Guides

Implement and Test Rapid Evidence Decay as Form of Unsupervised Memory Resetting

In a natural, unsupervised setting, the object that a Monty system is observing will change from time to time. Currently, Monty's internal representations of objects is only explicitly reset by the experimenter, for example at the start of an episode of training.

We would like to see if we can achieve reasonable performance when objects change (including during learning) by having a shorter memory horizon that rapidly decays. Assuming policies are sufficiently efficient in their exploration of objects, this should enable us to effectively determine whether we are still on the same object, on a different (but known) object, or on an entirely new object. This can subsequently inform changes such as switching to an exploration-focused policy (see Implement Switching Between Learning and Inference-Focused Policies).

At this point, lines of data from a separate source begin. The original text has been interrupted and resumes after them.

KSn$_2$SbTe$_4$ (space group P2/m, No. 10), no spin by r2SCAN+rVV10 → density 5.78 g/cm³, cohesive energy 2.96 eV/atom, states at Fermi level 0.193 per eV per atom
Pt2TeI2 (space group I-4m2) by r2SCAN+D4 → density 8.40 g/cm³, energy above competing phases 39 meV/atom
Zr$_3$Cu (space group P4/mmm, No. 123) by LDA → density 7.39 g/cm³, states at Fermi level 0.79 per eV per atom
AgSbP$_{14}$ (space group Pnma, No. 62) by r²SCAN → density 3.08 g/cm³, energy above competing phases -16 meV/atom, cohesive energy 3.34 eV/atom
LaZn2Al2 (space group I4/mmm) by r²SCAN → density 5.44 g/cm³, energy above competing phases -36 meV/atom, cohesive energy 3.32 eV/atom, states at Fermi level 0.30 per eV per atom
RbAuCd4As2 (space group R-3m) by r²SCAN → density 6.73 g/cm³, energy above competing phases -3 meV/atom, cohesive energy 2.12 eV/atom, states at Fermi level 0.10 per eV per atom
AlB2-type DyGa$_2$ by r²SCAN → density 8.10 g/cm³, energy above competing phases -75 meV/atom, states at Fermi level 0.35 per eV per atom
ClOF3 (space group P-1) by r2SCAN+rVV10 → density 2.53 g/cm³, energy above competing phases 19 meV/atom, cohesive energy 1.95 eV/atom
RuRhAl$_2$ (space group Fm-3m, No. 225) by r²SCAN → density 8.13 g/cm³, energy above competing phases -19 meV/atom, cohesive energy 5.73 eV/atom, states at Fermi level 0.25 per eV per atom
Ca$_4$Al$_8$TeSe$_{15}$ (space group P2, No. 3) by r²SCAN → density 3.87 g/cm³, cohesive energy 4.13 eV/atom
Ni$_2$InSbO$_6$ (space group R3, No. 146) by r2SCAN+U → density 6.70 g/cm³
Hg3(SO4)S2 (space group R3m) by rev-vdW-DF2 → density 4.55 g/cm³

DFT results

Au6MgCu7 intermetallic [Amm2, #38] / DFT-PBEsol / formation energy: -0.07 eV per atom
Hg4Zn5CdS6Te4 [Cm, #8] / DFT-r2SCAN / formation energy: -0.49 eV per atom
Be6Hg2MgZn3Te12 [Cm, #8] / DFT-PBEsol / formation energy: -0.30 eV per atom
NiSn intermetallic [P6_3/mmc, #194] / r²SCAN+rVV10 / formation energy: -0.24 eV per atom; vs lab value: NiSn (phase not stated): formation enthalpy = -0.325 eV/atom (298 K)
CuClI [C2/m, #12] / DFT (LDA) (remark: doubtful: it includes the strain energy of another functional's geometry) / formation energy: -0.56 eV per atom
tantalum niobium boride Ta3Nb3B8 [P-1, #2] / rev-vdW-DF2 (remark: doubtful: it includes the strain energy of another functional's geometry) / formation energy: -0.78 eV per atom
chalcopyrite ZnSnAs2 [I-42d] / DFT-PBEsol / formation energy: -0.15 eV per atom; vs lab value: formation enthalpy = -58.6 kJ/mol, or -0.152 eV/atom
zirconium tin selenide ZrSnSe4 [Cmc2_1, #36], two-dimensional (2D) nanosheet, 1-layer / MS-PBEl (remark: doubtful: it includes the strain energy of another functional's geometry) / formation energy: -0.85 eV per atom
Au5Cu4Ga2 intermetallic [C2/m, #12] / DFT (LDA) (remark: doubtful: it includes the strain energy of another functional's geometry) / formation energy: -0.07 eV per atom
La4AsTe3 [I4/mmm, #139] / PBEsol+D3(BJ) (remark: doubtful: it includes the strain energy of another functional's geometry) / formation energy: -1.55 eV per atom
HfTi2Mo9 intermetallic [Immm, #71] / DFT-PBEsol / formation energy: -0.12 eV per atom
Sr2La2MgIn3 [R3m] / mBEEF (remark: doubtful: it includes the strain energy of another functional's geometry) / formation energy: -0.44 eV per atom
CdSbO2F [P2_1/m, #11] / SevenNet-0+D3(BJ) (machine-learned potential) / formation energy: -1.61 eV per atom
TiTe4 [P4/mcc] / DFT (LDA) / formation energy: -0.44 eV per atom
CoIrPt4Al8 intermetallic [C2/m, #12] / MACE-MPA-0 (machine-learned potential) / formation energy: -0.91 eV per atom
Pb2Ge5Se5Te2 [Imm2] / DFT-r2SCAN / formation energy: -0.22 eV per atom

Q: What does MACE-MPA-0+D3(BJ) (machine-learned potential) give for monoclinic SnGeSb4Te8 (Cm)?
A: The formation energy is -0.16 eV/atom.

Task: estimate the PBEsol result for tetragonal BiSr2Cs5Sb2 (I4mm) (remark: doubtful: it includes the strain energy of another functional's geometry).
Answer: formation energy -0.57 eV/atom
First-principles data

the gas-phase dissociative ionization e⁻ + W(CO)4(SMe2) → W(CO)3(SMe2) + CO⁺ + 2 e⁻ / r2SCAN-D4//ωB97X-D3(BJ) (remark: not checked against measurements) / 0 K thermochemical limit for the reaction: 16.01 eV
gas-phase dissociative ionization e⁻ + RuMeCl2 → RuMeCl + Cl⁺ + 2 e⁻ / PBE0-D3(BJ)//ωB97X-D3(BJ) (remark: not checked against measurements; a ground state's spin is unsure) / 0 K thermochemical limit for the reaction: 16.65 eV
gas-phase dissociative ionization e⁻ + Mo(PMe3) → Mo⁺ + PMe3 + 2 e⁻ / PBE0-D3(BJ)//ωB97X-D3(BJ) (remark: not checked against measurements; a ground state's spin is unsure) / 0 K thermochemical limit for the reaction: 7.70 eV
the gas-phase dissociative ionization e⁻ + POCl2 → PCl2 + O⁺ + 2 e⁻ / CCSD(T)//ωB97X-D3(BJ) (remark: not checked against measurements) / 0 K thermochemical limit for the reaction: 18.30 eV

Note that we already have the past_weight and present_weight parameters, which can be used for this approach. As such, the main task is to set up experiments where objects are switched out without resetting the LMs evidence values, and then evaluate the performance of the system.

If this fails to achieve the results we hope for, we might add a mechanism to explicitly reset evidence values when an LM believes it has moved on to a new object. In particular, we have implemented a method to detect when we have moved on to a new object based on significant changes in the accumulated evidence values for hypotheses. Integrating this method into the LMs is still in progress, but once complete, we would like to complement it with a process to reinitialize the evidence scores within the learning module. That way, when the LM detects it is on a new object, it can cleanly estimate what this new object might be.

Eventually this could be complemented with top-down feedback from a higher-level LM modeling a scene or compositional object. In this case, the high-level LM biases the evidence values initialized in the low-level LM, based on what object should be present there according to the higher-level LM's model. Improvements here could also interact with the tasks of Re-Anchor Hypotheses, and Use Better Priors for Hypothesis Initialization.